Professor Laurence Tribe ‘66, the Carl M. Loeb University Professor, will be recognized by Columbia University with an honorary Doctor of Letters at the school’s commencement exercises on May 22, 2013.
A distinguished legal scholar and a much sought-after appellate advocate, Tribe has prevailed in three-fifths of the many appellate cases he has argued, including 35 arguments before the U.S. Supreme Court. He also helped write the constitutions of South Africa, the Czech Republic and the Marshall Islands.
Tribe, a world-renowned professor of constitutional law, joined the Harvard Law School faculty in 1968, received tenure in 1972, and held the Ralph S. Tyler, Jr. Professorship in Constitutional Law from 1982 to 2004, when he was appointed University Professor—the highest academic honor that Harvard University can bestow upon a faculty member.
In 2010, he was appointed to serve the Obama administration in the U.S. Department of Justice as Senior Counselor for Access to Justice, an initiative created to address the access-to-justice crisis in the criminal and civil justice system.

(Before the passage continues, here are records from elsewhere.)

Cu2SSe2Zr (C2/m) was studied in r2SCAN, where its band center ε_3p − E_VBM of occupied S states equals -3.83 eV.
CaCuLuSSe2 (Cmcm) was studied in r2SCAN, where its band center ε_4p − E_VBM of occupied Se states equals -2.79 eV, its occupation n_3p per S atom equals 5.0 and its band center ε_3p − E_VBM of occupied S states equals -3.72 eV.
Within r2SCAN+rVV10, AgBrCl6Mo (P1) is found to have a band center ε_3p − E_VBM of occupied Cl states of -3.02 eV.
Ba2S8Sn3 (C2/m) was studied in r2SCAN+rVV10, where its band center ε_3p − E_VBM of occupied S states equals -1.78 eV.
K2Na3TlI6 (C2/m) was studied in r2SCAN+rVV10, where its band center ε_5p − E_VBM of occupied I states equals -1.36 eV.
Within r2SCAN, C2ScSe2Y3 (P3m1) is found to have a band center ε_4p − E_VBM of occupied Se states of -3.29 eV.
NaCrGe2Cl8 (P-1) was studied in r2SCAN+U+rVV10, where its band center ε_3p − E_VBM of occupied Cl states equals -2.21 eV.
As3Ge3Rb (Pnma) was studied in r2SCAN+rVV10, where its band center ε_4s − E_VBM of occupied As states equals -10.74 eV, its occupation n_4p per As atom equals 3.6 and its band center ε_4p − E_VBM of occupied As states equals -3.10 eV.
Cs2AgTaS4 (Fddd) was studied in r2SCAN+rVV10, where its band center ε_3p − E_VBM of occupied S states equals -1.98 eV.
Within r2SCAN+rVV10, GaHTe (Cm) is found to have a band center ε_5s − E_VBM of occupied Te states of -10.84 eV, an occupation n_5p per Te atom of 4.2 and a band center ε_5p − E_VBM of occupied Te states of -2.36 eV.
Within r2SCAN+rVV10, CsPdPS4 (I4/mcm) is found to have a band center ε_3p − E_VBM of occupied S states of -2.79 eV.
Within r2SCAN+rVV10, IrSbBr6 (C2) is found to have a band center ε_4p − E_VBM of occupied Br states of -3.23 eV.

DFT-LDA predicts that the Pt-Ir-Cu compound PtIrCu2 (space group Fm-3m) (on the lattice of PtAgCu2) has a net magnetization of 0.0 Bohr magnetons per atom.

Tribe is the author of more than 100 books and articles, including “American Constitutional Law,” “On Reading the Constitution,” and, most recently, “The Invisible Constitution.” He has argued 35 cases before the Supreme Court of the United States—including the historic Bush v. Gore case in 2000 on behalf of presidential candidate Albert Gore, Jr.— and he has testified frequently before Congress on a broad range of constitutional issues.
Tribe holds a bachelor’s degree summa cum laude in mathematics from Harvard College. In addition to the honorary degree from Columbia, Tribe has received 10 honorary degrees, including a Doctor of Laws from the University of Miami in 2010, a doctor of laws from New York University in 2008, and a doctor of humane letters from Hebrew University in 1998.